Jonathan Demme’s 1984 Swing Shift (Channel 13 Friday at 8 p.m.) is an astonishingly accurate evocation of Los Angeles during World War II. Goldie Hawn stars as a demure housewife transformed by her new job as a war factory riveter, but Christine Lahti all but steals the film as her easy-going bungalow court neighbor. Kurt Russell is the 4-F factory worker-jazz musician who leads Hawn astray. Uneven but largely satisfying.

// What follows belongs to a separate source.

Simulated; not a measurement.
{"formula": "Pd2PtSn2", "space_group": "Cmc2_1", "property": "orbital make-up of the electronic states", "method": {"name": "r²SCAN, with Löwdin's projections of the states", "program": "our DFT code", "known_error": "In our tests on 61 crystals, our DFT code and VASP agreed within 0.05 eV on a centre and 1 point on a share nine times in ten, but another choice of orbitals often changes a share by 10 to 60% of itself, and typically moves a centre by 0.1 eV, or by 0.3 for an early metal's d and 0.7 for a metal's p."}, "notes": ["Our DFT code projects the states on free atoms' orbitals, made orthogonal by Löwdin's method, and our own script averages over energy, so counts and shares are approximate.", "A shell's centre is the mean energy of the middle 80% of its filled states, over all its element's atoms, and its marks are the means around their 10% and 90% points. Its count includes its share of the bonds, so a formally empty shell has one too.", "Energies are from the Fermi level, and states are counted down to −12 eV, or −17 for Sn 5s and Sn 5p. A shell may have gaps between its marks, so its centre is a mean and needn't be a level. Weight in a distant band can pull a mark far out, and the centre too.", "Densities of states are of both spins, and are converged to about 5%, except beside narrow peaks and in dips. Those at the Fermi level are averaged over about 0.1 eV, so beside a steep edge they take in its tail.", "The rest of the states lies in shells that aren't named, such as most elements' outer s, or in no orbital, as between the atoms. Most metals' empty p shells aren't projected on, so their neighbours' counts and shares take in part of that weight.", "These states are calculated without spin–orbit coupling, which would split Pt 5d and Sn 5p."], "structure": {"cell": {"a": 4.282, "b": 14.627, "c": 5.724}, "sites": [["Pd", "4a", 0, 0.0342, 0], ["Pd", "4a", 0, 0.1618, 0.4142], ["Pt", "4a", 0, 0.3616, 0.2586], ["Sn", "4a", 0, 0.2168, 0.9573], ["Sn", "4a", 0, 0.4456, 0.7951]], "relaxed_in": "r²SCAN", "starting_structure": "a calculated one from the Alexandria database"}, "values": {"filled_shells": {"Pd 4d": {"electrons_per_atom": 9.4, "centre_eV": -3.23, "lower_mark_eV": -5.1, "upper_mark_eV": -1.6}, "Pt 5d": {"electrons_per_atom": 9.1, "centre_eV": -3.42, "lower_mark_eV": -5.3, "upper_mark_eV": -1.6}, "Sn 5s": {"electrons_per_atom": 1.4, "centre_eV": -8.02, "lower_mark_eV": -10.1, "upper_mark_eV": -2.1}, "Sn 5p": {"electrons_per_atom": 2.6, "centre_eV": -3.97, "lower_mark_eV": -7.1, "upper_mark_eV": -0.7}}, "states_at_the_fermi_level_per_eV_per_atom": 0.34, "mean_states_per_eV_per_atom_in_ranges_from_the_fermi_level": {"−1.5 to 0 eV": 0.48, "−0.3 to 0 eV": 0.38, "0 to 0.3 eV": 0.29, "0 to 1.5 eV": 0.28}, "shares_at_the_fermi_level_percent": {"Sn 5p": 41, "Pd 4d": 24, "Pt 5d": 16, "Sn 5s": 10, "the rest": 10}, "states_at_the_fermi_level_per_eV_per_atom_of_its_element": {"Pd 4d": 0.21, "Pt 5d": 0.27, "Sn 5s": 0.082, "Sn 5p": 0.35}}, "ground_state": {"method": "r²SCAN", "program": "our DFT code", "energy_above_hull_meV_per_atom": 79, "magnetic_order": "none"}, "notes_on_the_results": {"notes": ["Within 1.5 eV of the Fermi level the density of states, per eV and atom and averaged over about 0.1 eV, is highest (0.75) at −1.30 eV. Within 1.5 eV of the Fermi level it is lowest (0.20) at +0.45 eV."]}, "run_times": {"this_property": ["Our DFT code, r²SCAN single point with density of states (10 atoms, 486 k-points, 3,072-point k-mesh for the density of states): 91 s on 16 vCPUs (AMD EPYC)."]}}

In the 1989 fable on the perils of success, Woody Allen succeeded dazzlingly in bringing together the comic and serious sides of his nature in Crimes and Misdemeanors (Showtime Saturday at 2 p.m.). It’s two parallel stories, one involving a rich ophthalmologist (Martin Landau, in a towering portrayal) eager to free himself from a desperately clinging mistress (Anjelica Huston), the other a triangle in which Allen’s nebbish documentary filmmaker is losing Mia Farrow to obnoxious TV tycoon Alan Alda.

Kirk Douglas never got to play Randle McMurphy of “One Flew Over the Cuckoo’s Nest” on screen, but in the 1985 TV movie Amos (Channel 9 Saturday at 8 p.m.) he stars as a feisty old ex-ballplayer battling a tyrannical head nurse (Elizabeth Montgomery) in a nursing home.

The 1980 Any Which Way You Can (Channel 13 Saturday at 8 p.m.) brings back Clint Eastwood and his orangutan chum Clyde from “Every Which Way but Loose” for more fisticuffs, foolery and romantic mischief.